He took us on a journey from the thriving Ipswich factory, sometimes referred to as "the Yanks up Nacton Road", to the founding of the company in Chicago in 1855, to the family's Castle Hill estate near Ipswich Massachusetts, back to the purchase of the site in Ipswich (1919) and the building of the factory in 1921, and then a survey of the Cranes in England from the late Middle Ages and the emigration of some to the United States in the 17th century, and so ending up again with Richard Teller Crane in 19th century Chicago. It wasn't breathlessly presented as my summary might suggest but a uniquely structured talk and well illustrated on the Methodist Church's four bright new screens, and often amusingly anecdotal. I am pleased to recount a few of the intriguing facts and opinions we learned in the evening. From its beginnings in a rather primitive 1855 Chicago, RT Crane developed a hugely comprehensive business on paternalistic but caring lines (doctors for his workers, hired trains for their outings). In 1895 Crane sold his elevator business to the Otis Elevator Company - whose name John couldn't help noticing on the lift at the new John Lewis, built on the old Crane's site! In Ipswich the factory was designed to use American mass production methods but not until 1927 was the first metal cast here; previously American-made castings were assembled in Ipswich, just as Chinese parts are brought in for assembling in the UK today.
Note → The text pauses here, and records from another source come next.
# Simulated properties of BaTi4Ge8, polymorph S2 (part 1 of 2)

BaTi4Ge8 is treated as an alloy, with no charges. A structure search gave the polymorphs and their orderings their names. “The learned potential” is the interatomic potential of that search. PET-MAD and PET-OMat are open learned potentials, and are named wherever they're used. Our DFT code, like VASP, is a plane-wave DFT code. These logs supplement a report on the compound, whose other calculations supply the inputs that aren't derived here.

S2, an ordered state, as partly relaxed in r²SCAN+rVV10 with no U, in fractional coordinates:
Cm; a 35.774, b 3.690, c 10.920, α 90.0, β 90.3, γ 90.0
Ba 2a 0.176 0.500 0.988
Ba 2a 0.160 0.500 0.335
Ba 2a 0.139 0.500 0.679
Ti 2a 0.281 0.000 0.997
Ti 2a 0.479 0.000 0.167
Ti 2a 0.033 0.000 0.006
Ti 2a 0.397 0.500 0.167
Ti 2a 0.282 0.000 0.336
Ti 2a 0.479 0.000 0.500
Ti 2a 0.036 0.000 0.333
Ti 2a 0.399 0.500 0.500
Ti 2a 0.284 0.000 0.661
Ti 2a 0.479 0.000 0.837
Ti 2a 0.038 0.000 0.671
Ti 2a 0.398 0.500 0.833
Ge 2a 0.263 0.500 0.167
Ge 2a 0.462 0.500 0.001
Ge 2a 0.100 0.000 0.137
Ge 2a 0.219 0.000 0.180
Ge 2a 0.052 0.500 0.169
Ge 2a 0.414 0.000 0.000
Ge 2a 0.338 0.500 0.998
Ge 2a 0.339 0.000 0.166
Ge 2a 0.259 0.500 0.499
Ge 2a 0.465 0.500 0.333
Ge 2a 0.096 0.000 0.484
Ge 2a 0.213 0.000 0.537
Ge 2a 0.050 0.500 0.503
Ge 2a 0.416 0.000 0.333
Ge 2a 0.339 0.500 0.334
Ge 2a 0.340 0.000 0.499
Ge 2a 0.260 0.500 0.827
Ge 2a 0.467 0.500 0.668
Ge 2a 0.097 0.000 0.888
Ge 2a 0.216 0.000 0.775
Ge 2a 0.052 0.500 0.840
Ge 2a 0.417 0.000 0.667
Ge 2a 0.340 0.500 0.665
Ge 2a 0.340 0.000 0.832
Ba has 8 or 10 neighbours at 3.19–3.84 Å (uncounted ones from 3.47); Ti has 10 to 15 neighbours at 2.51–4.21 Å (uncounted ones from 3.13); Ge has 6 to 9 neighbours at 2.43–3.69 Å (uncounted ones from 3.24).

A calculation below may use another cell or other axes, or relax the structure again.

## Charges and bonding of BaTi4Ge8 in polymorph S2

It is one ordered structure, in space group Cm.

Bader's analysis divides space at the surfaces across which the electron density has no gradient, so that each nucleus has a basin. The basins were found in the density of all electrons, rebuilt from the projector-augmented waves, with the weights of Yu and Trinkle in critic2. The smooth valence density was then added up in them, since a grid can't resolve the cusps at the nuclei.

The cell has 39 atoms, and these vectors in Å, which fix the axes x, y and z and all fractional coordinates: a₁ = (0.0000, 3.6902, 0.0000); a₂ = (-0.0601, 0.0000, 10.9195); a₃ = (17.8870, -1.8451, 0.0147). The density is that of r²SCAN+rVV10 in VASP at 600 eV, on a 9×3×2 mesh of k-points, and is tabulated on a grid of 54×160×270 points.

```
       N       E                     dE             d eps       ncg     rms          rms(c)
DAV:   1    -0.608791412898E+03   -0.60879E+03   -0.23403E+01 25656   0.402E+01    0.155E+01
DAV:   2    -0.644749364456E+03   -0.35958E+02   -0.12564E+02 27424   0.863E+01    0.388E+01
DAV:   3    -0.608943042776E+03    0.35806E+02   -0.80905E+01 26752   0.522E+01    0.199E+01
DAV:   4    -0.604076903736E+03    0.48661E+01   -0.26577E+01 28384   0.267E+01    0.921E+00
DAV:   5    -0.603315088755E+03    0.76181E+00   -0.52240E+00 27128   0.129E+01    0.651E+00
DAV:   6    -0.602828489100E+03    0.48660E+00   -0.21552E+00 27352   0.896E+00    0.446E+00
DAV:   7    -0.602630251975E+03    0.19824E+00   -0.16040E+00 28912   0.612E+00    0.232E+00
DAV:   8    -0.602667098570E+03   -0.36847E-01   -0.10965E+00 26344   0.551E+00    0.150E+00
DAV:   9    -0.602691090486E+03   -0.23992E-01   -0.32594E-01 28568   0.338E+00    0.125E+00
DAV:  10    -0.602692996638E+03   -0.19062E-02   -0.86453E-02 27248   0.225E+00    0.568E-01
DAV:  11    -0.602703433256E+03   -0.10437E-01   -0.60147E-02 28664   0.177E+00    0.677E-01
DAV:  12    -0.602698505585E+03    0.49277E-02   -0.20465E-02 27016   0.130E+00    0.431E-01
DAV:  13    -0.602696920849E+03    0.15847E-02   -0.13150E-02 29304   0.674E-01    0.247E-01
DAV:  14    -0.602696582183E+03    0.33867E-03   -0.83411E-03 26864   0.530E-01    0.953E-02
DAV:  15    -0.602696806716E+03   -0.22453E-03   -0.26969E-03 26632   0.353E-01    0.672E-02
DAV:  16    -0.602696885990E+03   -0.79274E-04   -0.10472E-03 28032   0.222E-01    0.516E-02
DAV:  17    -0.602696865890E+03    0.20099E-04   -0.41812E-04 22648   0.137E-01    0.230E-02
DAV:  18    -0.602696877726E+03   -0.11836E-04   -0.15023E-04 16632   0.749E-02    0.185E-02
DAV:  19    -0.602696878555E+03   -0.82882E-06   -0.64546E-05 13648   0.638E-02
   1 F= -.60269688E+03 E0= -.60265578E+03  d E =-.821884E-01
```

This is critic2's table, with the atoms in order of atomic number. Volumes are in bohr³, each of 0.14818 Å³. The last column has the valence electrons in each basin, and the columns cp, ncp and mult, which label the sites, aren't used. Nor are Pop and Lap, the sums of the whole density and its Laplacian, which the cusps spoil.

```
* Integrated atomic properties
# Integrable properties 1 to 4
# Id   cp   ncp   Name  Z   mult     Volume            Pop             Lap          electrons
  1    1    1      Ti   22  --   7.79158086E+01  2.04471204E+01  3.27118956E-03  1.07211612E+01
  2    2    2      Ti   22  --   7.88527041E+01  2.00614672E+01 -2.17112796E-01  1.07841424E+01
  3    3    3      Ti   22  --   7.70388340E+01  2.06260403E+01 -2.33571140E-01  1.07884806E+01
  4    4    4      Ti   22  --   7.32013001E+01  1.99683468E+01  2.17455871E-02  1.07301962E+01
  5    5    5      Ti   22  --   7.49803268E+01  1.99201065E+01  1.91673406E-02  1.07130274E+01
  6    6    6      Ti   22  --   7.78182541E+01  2.05501255E+01  1.40909922E-01  1.07656311E+01
  7    7    7      Ti   22  --   7.93209953E+01  2.04349139E+01  2.80082336E-01  1.07524249E+01
  8    8    8      Ti   22  --   7.34999314E+01  2.02014004E+01  2.99381389E-01  1.07269152E+01
  9    9    9      Ti   22  --   7.18448936E+01  1.99473863E+01 -4.16901256E-02  1.07233292E+01
  10   10   10     Ti   22  --   7.86490627E+01  2.05855218E+01 -1.15716201E-01  1.07750180E+01
  11   11   11     Ti   22  --   8.24571588E+01  1.99776827E+01  9.75764640E-01  1.07637651E+01
  12   12   12     Ti   22  --   7.33297322E+01  1.99874419E+01  5.54925745E-02  1.07296085E+01
  13   13   13     Ge   32  --   1.34189574E+02  3.23792381E+01 -2.35715476E-01  1.46531989E+01
  14   14   14     Ge   32  --   1.40550056E+02  3.40500241E+01  7.46705924E-01  1.52269361E+01
  15   15   15     Ge   32  --   1.72319784E+02  3.19133834E+01  1.43634021E-01  1.44872011E+01
  16   16   16     Ge   32  --   1.72104897E+02  3.18457832E+01  6.77259543E-02  1.48920105E+01
  17   17   17     Ge   32  --   1.52039826E+02  3.32398648E+01  6.01048470E-02  1.51353985E+01
  18   18   18     Ge   32  --   1.29958269E+02  3.18073078E+01 -1.76567694E-01  1.48098543E+01
  19   19   19     Ge   32  --   1.20392333E+02  3.13776262E+01  3.52200811E-03  1.44892560E+01
  20   20   20     Ge   32  --   1.20046007E+02  3.11805248E+01  1.50630177E-02  1.44774086E+01
  21   21   21     Ge   32  --   1.44253782E+02  4.07022478E+01 -3.08240094E-01  1.47270128E+01
  22   22   22     Ge   32  --   1.42114801E+02  3.31701671E+01 -1.60722798E-01  1.51957627E+01
  23   23   23     Ge   32  --   1.72227631E+02  3.14563355E+01 -5.25171958E-02  1.48924822E+01
  24   24   24     Ge   32  --   1.65622465E+02  3.15886899E+01 -2.28112290E-01  1.45010264E+01
  25   25   25     Ge   32  --   1.45470182E+02  3.17373739E+01 -6.84164159E-02  1.50611523E+01
  26   26   26     Ge   32  --   1.31669725E+02  3.13307995E+01  6.24365842E-02  1.48442890E+01
  27   27   27     Ge   32  --   1.20065220E+02  3.12155079E+01  1.08613668E-03  1.44922556E+01
  28   28   28     Ge   32  --   1.20395809E+02  3.16258857E+01  8.47628821E-02  1.44877363E+01
  29   29   29     Ge   32  --   1.43069315E+02  3.17201697E+01  4.75958685E-01  1.47393280E+01
  30   30   30     Ge   32  --   1.43168380E+02  3.78822001E+01 -1.60260315E+00  1.51680339E+01
  31   31   31     Ge   32  --   1.61777267E+02  3.17075210E+01 -3.12939736E-01  1.46536450E+01
  32   32   32     Ge   32  --   1.58537159E+02  3.13443950E+01  1.62027478E-01  1.46170675E+01
  33   33   33     Ge   32  --   1.50003858E+02  3.25027588E+01  4.70522865E-01  1.51311437E+01
  34   34   34     Ge   32  --   1.32838563E+02  3.16480798E+01  3.09486302E-01  1.48593217E+01
  35   35   35     Ge   32  --   1.20128485E+02  3.09856481E+01 -1.53459439E-01  1.44964191E+01
  36   36   36     Ge   32  --   1.20701432E+02  3.14888458E+01  1.51559590E-03  1.44774577E+01
  37   37   37     Ba   56  --   1.76260667E+02  5.37061935E+01 -6.56947194E-01  8.85793461E+00
  38   38   38     Ba   56  --   1.80875168E+02  5.21863344E+01  2.03066860E-01  8.78555049E+00
  39   39   39     Ba   56  --   1.74283742E+02  5.26353041E+01 -3.91023944E-02  8.86742039E+00
------------------------------------------------------------------------------------------------
  Sum                            4.86397340E+03  1.18113576E+03  1.27640953E-12  5.10000003E+02
```

critic2 took 8.2 s, reading the grids included, with 16 threads (AMD EPYC).

The basins hold 510.000 of the cell's 510 valence electrons, and fill 720.77 of its 720.77 Å³. An atom's charge is the valence count that the calculation gives it, less the electrons N in its basin. Its radius is that of a sphere of the basin's volume.

| Site | Atoms | Fractional position | Valence | N | Charge (e) | Volume (Å³) | Radius (Å) |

John outlined the family's success and huge land holdings where in West Suffolk especially they owned 22 manorial estates. Near Sudbury the Cranes at Chilton Hall were neighbours of the Winthrops of Groton. John Winthrop became the first Governor of Massachusetts and although there are no mentions of Cranes there at that early time, John thinks the Ipswich branch could have emigrated from Crane Hall (photo of the 'modernised' house in the October Newsletter, p 15) in about 1650. We also learned that Chilton church, cared for by an independent trust, can be accessed and contains not only table tombs of earlier Cranes but also a fine early 17th century Crane wall monument.
Why was the foundry set up in Ipswich, making boilers sold all over the country? Yes, there was suitable land to be developed and a useful deep water port for importing and exporting, but John is sure that the Cranes' extensive ancestral connections and therefore some sentiment in the decision were also factors. Perhaps he will one day discover a document that clinches this perfectly reasonable supposition.